Instructions for the task: Restate the listing below with no word altered.

Available data:
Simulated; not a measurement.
{"formula": "SrCuAu2", "space_group": "R-3m", "property": "orbital make-up of the electronic states", "method": {"name": "r²SCAN, with Löwdin's projections of the states", "program": "our DFT code", "known_error": "In our tests on 61 crystals, our DFT code and VASP agreed within 0.05 eV on a centre and 1 point on a share nine times in ten, but another choice of orbitals often changes a share by 10 to 60% of itself, and typically moves a centre by 0.1 eV, or by 0.3 for an early metal's d and 0.7 for a metal's p."}, "notes": ["Our DFT code projects the states on free atoms' orbitals, made orthogonal by Löwdin's method, and our own script averages over energy, so counts and shares are approximate.", "A shell's centre is the mean energy of the middle 80% of its filled states, over all its element's atoms, and its marks are the means around their 10% and 90% points. Its count includes its share of the bonds, so a formally empty shell has one too.", "Energies are from the Fermi level, and states are counted down to −12 eV. A shell may have gaps between its marks, so its centre is a mean and needn't be a level. Weight in a distant band can pull a mark far out, and the centre too.", "Densities of states are of both spins, and are converged to about 5%, except beside narrow peaks and in dips. Those at the Fermi level are averaged over about 0.1 eV, so beside a steep edge they take in its tail.", "The empty d shell of Sr is projected on for the shares, and not for the counts.", "The d shell of Sr is wide enough to take in part of the neighbours' states, so its weight at the Fermi level can be too high.", "These states are calculated without spin–orbit coupling, which would split Au 5d."], "caution": "Some of these results are doubtful; see the notes after them.", "structure": {"cell": {"a": 4.457, "c": 15.803}, "sites": [["Sr", "3a", 0, 0, 0], ["Cu", "3b", 0, 0, 0.5], ["Au", "6c", 0, 0, 0.2055]], "relaxed_in": "r²SCAN", "starting_structure": "a calculated one from the Alexandria database"}, "values": {"filled_shells": {"Cu 3d": {"electrons_per_atom": 9.8, "centre_eV": -2.41, "lower_mark_eV": -4.0, "upper_mark_eV": -1.7}, "Au 5d": {"electrons_per_atom": 9.8, "centre_eV": -4.65, "lower_mark_eV": -5.9, "upper_mark_eV": -3.0}}, "states_at_the_fermi_level_per_eV_per_atom": 0.25, "mean_states_per_eV_per_atom_in_ranges_from_the_fermi_level": {"−1.5 to 0 eV": 0.38, "−0.3 to 0 eV": 0.26, "0 to 0.3 eV": 0.25, "0 to 1.5 eV": 0.41}, "shares_at_the_fermi_level_percent": {"Sr 4d": 29, "Au 5d": 9, "Cu 3d": 7, "the rest": 54}, "states_at_the_fermi_level_per_eV_per_atom_of_its_element": {"Sr 4d": 0.3, "Cu 3d": 0.075, "Au 5d": 0.046}}, "ground_state": {"method": "r²SCAN", "program": "our DFT code", "energy_above_hull_meV_per_atom": 98, "magnetic_order": "none"}, "notes_on_the_results": {"notes": ["Within 1.5 eV of the Fermi level the density of states, per eV and atom and averaged over about 0.1 eV, is highest (0.62) at the upper end of that range. Within 1.5 eV of the Fermi level it is lowest (0.24) at +0.05 eV.", "The rest of the states lies in shells that aren't named, such as most elements' outer s, or in no orbital, as between the atoms. At the Fermi level it is so large that the named shells are a poor description. Most metals' empty p shells aren't projected on, so their neighbours' counts and shares take in part of that weight."]}, "run_times": {"this_property": ["Our DFT code, r²SCAN single point with density of states, 2 runs (4 atoms, 10×10×10 k-mesh, 18×18×18 k-mesh for the density of states): 18 to 33 s each on 16 vCPUs (Intel Xeon).", "Of these, the runs added for the analysis of the shells (methods run: r²SCAN) used 8.8 vCPU-minutes.", "Of these, the runs added for the analysis of the Fermi level (methods run: r²SCAN) used 4.8 vCPU-minutes.", "A calculation may also rest on runs that weren't added for it."]}}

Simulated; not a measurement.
{"formula": "Ca2Ir3Al9", "space_group": "Cmcm", "property": "surface energy and work function", "of": {"face": "(0 0 1)", "terminations": ["Ca2Al3, with 2 Al at 1.73 Å beneath it as cut", "2 Al, with Al at 0.25 Å beneath it as cut"]}, "method": {"name": "r²SCAN on a slab", "program": "dft", "known_error": "In our r²SCAN tests, work functions were 0.2 eV too low on average and up to 0.7 (37 faces of 16 crystals), and five elements' mean surface energies within 21% of measurement; compounds' are untested."}, "notes": ["The surface stress is rough: in our test on one face of a metal, it went from 0.8 to 1.9 N/m with the mesh and the thickness.", "The cut breaks 16.3 Ca–Al (3.07 to 3.14 Å), 14.3 Al–Al (2.78 to 3.22 Å), 6.1 Ir–Al (2.59 to 2.60 Å) and 4.1 Ca–Ir (3.42 Å) bonds per nm², for the two new faces together.", "The slab's two sides differ, so its energy and stress are their means, and any pair of numbers is in the order of the terminations.", "The slab is bare and stoichiometric. A learned potential (PET-OMat) chose its cut and starting positions, from which r²SCAN relaxed it, with its middle held. A reconstruction may have been missed, and no other thickness was tried.", "The values leave out spin–orbit coupling."], "values": {"mean_surface_energy_J_per_m2": 1.45, "work_function_eV": [3.39, 4.49], "mean_tensile_surface_stress_averaged_over_directions_N_per_m": 0.3, "outer_atoms_move_out_from_slab_middle_A": [{"Ca": 0.2, "Al": -0.1}, {"Al": -0.01}]}, "structure": {"cell": {"a": 12.945, "b": 7.586, "c": 9.606}, "sites": [["Ca", "8g", 0.161, 0.167, 0.25], ["Ir", "4a", 0, 0, 0], ["Ir", "8e", 0.3285, 0, 0], ["Al", "4c", 0, 0.8692, 0.25], ["Al", "8f", 0, 0.3345, 0.0438], ["Al", "8g", 0.1056, 0.5588, 0.25], ["Al", "16h", 0.1665, 0.1687, 0.5697]], "relaxed_in": "r²SCAN", "starting_structure": "a measured one from the Crystallography Open Database", "slab": {"atoms": 56, "thickness_A": 19.2, "surface_cell": {"a": 7.5, "b": 7.5, "gamma": 119.3}}}, "ground_state": {"method": "r²SCAN", "program": "dft", "energy_above_hull_meV_per_atom": 0, "magnetic_order": "none"}, "run_times": {"this_property": ["The learned potential PET-OMat, first guess at the structure, which DFT may not use (28 atoms): 10 s on 4 vCPUs (Intel Xeon).", "The learned potential PET-OMat, screening and relaxations of candidate slabs, 4 runs: from 1.7 min (at most 112 atoms, 1 face) to 7.6 min (at most 112 atoms, 12 faces) on 16 vCPUs (AMD EPYC), summing to 14 min.", "r²SCAN relaxation in a fixed cell, 3 runs (56 atoms, cell with vacuum): from 35 s (20 k-points, 4 steps) to 64 s (25 k-points, 6 steps) on 16 vCPUs (AMD EPYC), summing to 2.5 min.", "r²SCAN single point (56 atoms, 64 k-points, cell with vacuum): 6 s on one H100 GPU.", "r²SCAN single point, 3 runs: from 18 s (28 atoms, 448 k-points) to 76 s (56 atoms, 48 k-points, cell with vacuum) on 16 vCPUs (AMD EPYC), summing to 2.2 min.", "r²SCAN single point, 2 runs: 2.5 min (56 atoms, 48 k-points, cell with vacuum) and 4.4 min (28 atoms, 528 k-points) on 4 vCPUs.", "Together these used 5.4 vCPU-hours and 6 s of an H100.", "These runs were for 3 cuts of its faces together."]}}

Result:
Simulated; not a measurement.
{"formula": "SrCuAu2", "space_group": "R-3m", "property": "orbital make-up of the electronic states", "method": {"name": "r²SCAN, with Löwdin's projections of the states", "program": "our DFT code", "known_error": "In our tests on 61 crystals, our DFT code and VASP agreed within 0.05 eV on a centre and 1 point on a share nine times in ten, but another choice of orbitals often changes a share by 10 to 60% of itself, and typically moves a centre by 0.1 eV, or by 0.3 for an early metal's d and 0.7 for a metal's p."}, "notes": ["Our DFT code projects the states on free atoms' orbitals, made orthogonal by Löwdin's method, and our own script averages over energy, so counts and shares are approximate.", "A shell's centre is the mean energy of the middle 80% of its filled states, over all its element's atoms, and its marks are the means around their 10% and 90% points. Its count includes its share of the bonds, so a formally empty shell has one too.", "Energies are from the Fermi level, and states are counted down to −12 eV. A shell may have gaps between its marks, so its centre is a mean and needn't be a level. Weight in a distant band can pull a mark far out, and the centre too.", "Densities of states are of both spins, and are converged to about 5%, except beside narrow peaks and in dips. Those at the Fermi level are averaged over about 0.1 eV, so beside a steep edge they take in its tail.", "The empty d shell of Sr is projected on for the shares, and not for the counts.", "The d shell of Sr is wide enough to take in part of the neighbours' states, so its weight at the Fermi level can be too high.", "These states are calculated without spin–orbit coupling, which would split Au 5d."], "caution": "Some of these results are doubtful; see the notes after them.", "structure": {"cell": {"a": 4.457, "c": 15.803}, "sites": [["Sr", "3a", 0, 0, 0], ["Cu", "3b", 0, 0, 0.5], ["Au", "6c", 0, 0, 0.2055]], "relaxed_in": "r²SCAN", "starting_structure": "a calculated one from the Alexandria database"}, "values": {"filled_shells": {"Cu 3d": {"electrons_per_atom": 9.8, "centre_eV": -2.41, "lower_mark_eV": -4.0, "upper_mark_eV": -1.7}, "Au 5d": {"electrons_per_atom": 9.8, "centre_eV": -4.65, "lower_mark_eV": -5.9, "upper_mark_eV": -3.0}}, "states_at_the_fermi_level_per_eV_per_atom": 0.25, "mean_states_per_eV_per_atom_in_ranges_from_the_fermi_level": {"−1.5 to 0 eV": 0.38, "−0.3 to 0 eV": 0.26, "0 to 0.3 eV": 0.25, "0 to 1.5 eV": 0.41}, "shares_at_the_fermi_level_percent": {"Sr 4d": 29, "Au 5d": 9, "Cu 3d": 7, "the rest": 54}, "states_at_the_fermi_level_per_eV_per_atom_of_its_element": {"Sr 4d": 0.3, "Cu 3d": 0.075, "Au 5d": 0.046}}, "ground_state": {"method": "r²SCAN", "program": "our DFT code", "energy_above_hull_meV_per_atom": 98, "magnetic_order": "none"}, "notes_on_the_results": {"notes": ["Within 1.5 eV of the Fermi level the density of states, per eV and atom and averaged over about 0.1 eV, is highest (0.62) at the upper end of that range. Within 1.5 eV of the Fermi level it is lowest (0.24) at +0.05 eV.", "The rest of the states lies in shells that aren't named, such as most elements' outer s, or in no orbital, as between the atoms. At the Fermi level it is so large that the named shells are a poor description. Most metals' empty p shells aren't projected on, so their neighbours' counts and shares take in part of that weight."]}, "run_times": {"this_property": ["Our DFT code, r²SCAN single point with density of states, 2 runs (4 atoms, 10×10×10 k-mesh, 18×18×18 k-mesh for the density of states): 18 to 33 s each on 16 vCPUs (Intel Xeon).", "Of these, the runs added for the analysis of the shells (methods run: r²SCAN) used 8.8 vCPU-minutes.", "Of these, the runs added for the analysis of the Fermi level (methods run: r²SCAN) used 4.8 vCPU-minutes.", "A calculation may also rest on runs that weren't added for it."]}}

Simulated; not a measurement.
{"formula": "Ca2Ir3Al9", "space_group": "Cmcm", "property": "surface energy and work function", "of": {"face": "(0 0 1)", "terminations": ["Ca2Al3, with 2 Al at 1.73 Å beneath it as cut", "2 Al, with Al at 0.25 Å beneath it as cut"]}, "method": {"name": "r²SCAN on a slab", "program": "dft", "known_error": "In our r²SCAN tests, work functions were 0.2 eV too low on average and up to 0.7 (37 faces of 16 crystals), and five elements' mean surface energies within 21% of measurement; compounds' are untested."}, "notes": ["The surface stress is rough: in our test on one face of a metal, it went from 0.8 to 1.9 N/m with the mesh and the thickness.", "The cut breaks 16.3 Ca–Al (3.07 to 3.14 Å), 14.3 Al–Al (2.78 to 3.22 Å), 6.1 Ir–Al (2.59 to 2.60 Å) and 4.1 Ca–Ir (3.42 Å) bonds per nm², for the two new faces together.", "The slab's two sides differ, so its energy and stress are their means, and any pair of numbers is in the order of the terminations.", "The slab is bare and stoichiometric. A learned potential (PET-OMat) chose its cut and starting positions, from which r²SCAN relaxed it, with its middle held. A reconstruction may have been missed, and no other thickness was tried.", "The values leave out spin–orbit coupling."], "values": {"mean_surface_energy_J_per_m2": 1.45, "work_function_eV": [3.39, 4.49], "mean_tensile_surface_stress_averaged_over_directions_N_per_m": 0.3, "outer_atoms_move_out_from_slab_middle_A": [{"Ca": 0.2, "Al": -0.1}, {"Al": -0.01}]}, "structure": {"cell": {"a": 12.945, "b": 7.586, "c": 9.606}, "sites": [["Ca", "8g", 0.161, 0.167, 0.25], ["Ir", "4a", 0, 0, 0], ["Ir", "8e", 0.3285, 0, 0], ["Al", "4c", 0, 0.8692, 0.25], ["Al", "8f", 0, 0.3345, 0.0438], ["Al", "8g", 0.1056, 0.5588, 0.25], ["Al", "16h", 0.1665, 0.1687, 0.5697]], "relaxed_in": "r²SCAN", "starting_structure": "a measured one from the Crystallography Open Database", "slab": {"atoms": 56, "thickness_A": 19.2, "surface_cell": {"a": 7.5, "b": 7.5, "gamma": 119.3}}}, "ground_state": {"method": "r²SCAN", "program": "dft", "energy_above_hull_meV_per_atom": 0, "magnetic_order": "none"}, "run_times": {"this_property": ["The learned potential PET-OMat, first guess at the structure, which DFT may not use (28 atoms): 10 s on 4 vCPUs (Intel Xeon).", "The learned potential PET-OMat, screening and relaxations of candidate slabs, 4 runs: from 1.7 min (at most 112 atoms, 1 face) to 7.6 min (at most 112 atoms, 12 faces) on 16 vCPUs (AMD EPYC), summing to 14 min.", "r²SCAN relaxation in a fixed cell, 3 runs (56 atoms, cell with vacuum): from 35 s (20 k-points, 4 steps) to 64 s (25 k-points, 6 steps) on 16 vCPUs (AMD EPYC), summing to 2.5 min.", "r²SCAN single point (56 atoms, 64 k-points, cell with vacuum): 6 s on one H100 GPU.", "r²SCAN single point, 3 runs: from 18 s (28 atoms, 448 k-points) to 76 s (56 atoms, 48 k-points, cell with vacuum) on 16 vCPUs (AMD EPYC), summing to 2.2 min.", "r²SCAN single point, 2 runs: 2.5 min (56 atoms, 48 k-points, cell with vacuum) and 4.4 min (28 atoms, 528 k-points) on 4 vCPUs.", "Together these used 5.4 vCPU-hours and 6 s of an H100.", "These runs were for 3 cuts of its faces together."]}}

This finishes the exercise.